Credit Score

Your credit score is an important metric that can have a big influence on your life and finances both now and in the years to come. The number helps lenders and insurance companies, among others, determine everything from interest rates to mortgage and credit card approvals, so it can make a big difference in the terms you’re able to get and the amounts you’ll end up having to pay. Additionally, many employers use a credit check as part of your background screening when making an offer of employment or considering giving you a promotion, meaning your score could have an impact on your career, too. Whether you already know your score or you’re looking to get a free credit score check, working to improve your number can have several positive effects on your finances and is often more than worth the effort. Sometimes, though, the way the number is calculated can seem complicated and difficult to decipher. Thankfully, it’s not as convoluted as it might seem. There are several factors that are consistently taken into account when calculating your score.

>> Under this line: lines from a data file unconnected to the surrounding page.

Calculated properties

[r2SCAN meta-GGA] potassium copper selenide (KCu6Se2) (space group P4/mmm): density = 6.33 g/cm³, energy above competing phases = 37 meV/atom, cohesive energy = 3.58 eV/atom, states at Fermi level = 0.20 per eV per atom
[r2SCAN+rVV10] BiPo2Tl (space group R-3m): density = 9.43 g/cm³, energy above competing phases = -11 meV/atom, cohesive energy = 2.67 eV/atom
[r2SCAN meta-GGA] cesium mercury chloride (CsHgCl3) (space group Pnma): calculated least direct gap = 2.81 eV
[HSE06 hybrid DFT] lithium bismuth iodide (LiBiI4) (space group P2/m): calculated least direct gap = 2.68 eV
[r2SCAN meta-GGA] intermetallic TiAl7(116) (space group P4/mmm): surface energy = 1.16 J/m²
[r2SCAN meta-GGA] titanium molybdenum carbide (TiMoC2) (space group C2/m): volume = 10.2 Å³ per atom
[r2SCAN meta-GGA] intermetallic Pt2Sn5 (space group R-3m): root-mean-square Fermi velocity = 7.94 10⁵ m/s, plasma frequency along a = 4.79 eV, plasma frequency along b = 4.79 eV, plasma frequency along c = 5.34 eV
[r2SCAN meta-GGA] ordered MnGe0.5Si0.5(010) (space group P21): surface energy = 1.42 J/m²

1. Whether You Pay Your Bills On Time

Perhaps unsurprisingly, one of the biggest factors in determining your score is your bill payment history. Late or missed payments, especially if they happen on a regular basis, are notorious for lowering credit scores. In fact, by some estimates, this alone accounts for over a third of your credit score, so if you can only focus on improving one factor, this one would be it. Additional payment-related issues like tax liens, bankruptcy, foreclosure, repossessions or having debt go to collections can also be devastating to your credit score and take a while to recover from. To avoid this pitfall, always try to make your payments on time every month. You can even set up automated payments or add reminders to your calendar to help keep you on track, especially if you have several payments whose due dates are easy to get confused.

2. The Age of Your Oldest Account

This factor may come as a surprise, but the age of your oldest account is actually part of calculating your credit score. In fact, your credit history age accounts for about 15% of your credit score! While this might seem counterintuitive at first, the reason for using it is that it demonstrates to lenders that you have plenty of experience with handling credit responsibly. Additionally, you should know that when you open new accounts or shut down old ones, your credit score could be affected. Try to avoid opening multiple accounts at one time, as this could indicate to lenders that you may be having problems managing your money.

3. Your Debt-to-Credit Ratio

Another factor that determines up to 30% percent of your score is your level of debt relative to your amount of available credit. This is often referred to as your debt-to-credit ratio or amount of credit utilization, and indicates to lenders whether you’re responsibly handling credit or going in over your head. The typical rule of thumb in this arena is to keep the amount of credit you use to 30% or less of your credit limit. For instance, if you have a credit card with a $10,000 limit, you’ll want to keep your spending on that card to no more than $3,000 at any given time. If you’re already over this limit, the good news is that paying off the bill and getting rid of the balance can quickly help your score rebound.

4. The Diversity of Your Assets

While you might think that simply having a credit card is enough to achieve an excellent credit score, to truly raise your score, you’ll likely need more than one type of credit account. This shows lenders that you can handle different types of credit, which looks good on your report. The two main types of credit accounts are installment loans and revolving accounts, but having other assets can be helpful, too. For instance, if you have a mortgage, a car loan or student loans, making on-time payments every month for each could help demonstrate your responsibility and creditworthiness.

5. Not Having Enough Accounts

You might think that having a lower credit limit is better for maintaining a good credit score, but surprisingly, the opposite is often true. Having a higher credit limit but not using the credit is a straightforward way to improve your score, since it actually improves your debt-to-credit ratio. From this standpoint, it could even be useful to have several accounts that are just there to help raise your credit limit, even if you don’t often use them. However, you’ll still want to be wary of opening too many accounts at once or having more credit than you think you can responsibly manage.

6. Your Number of Credit Inquiries

While it might seem innocuous to agree to multiple hard checks on your credit when submitting different types of applications, too many recent credit inquiries can make lenders think that you’re having a hard time managing your credit, which can end up harming your score. Every hard check, such as when you apply for a mortgage loan, for instance, is placed on your report. The inquiries altogether account for 10% of your credit score, so while a single inquiry shouldn’t hurt, multiple in a short time frame can cost you precious points. On the bright side, only inquiries from the past year are counted on your report, and after 24 months, they no longer show up. Additionally, soft checks, such as checking your own report, don’t have any effect on your score.

These days, having a good credit score is more important than ever before. Your score can have a vast influence on your financial life, affecting everything from mortgage rates to credit card approvals to job offers and more. While figuring out how your score is calculated and what you can do to raise it might seem complicated at first, it’s actually more straightforward than you might have thought. Keep these core factors in mind as you work towards improving your score and you can look forward to a lifetime of better financial health.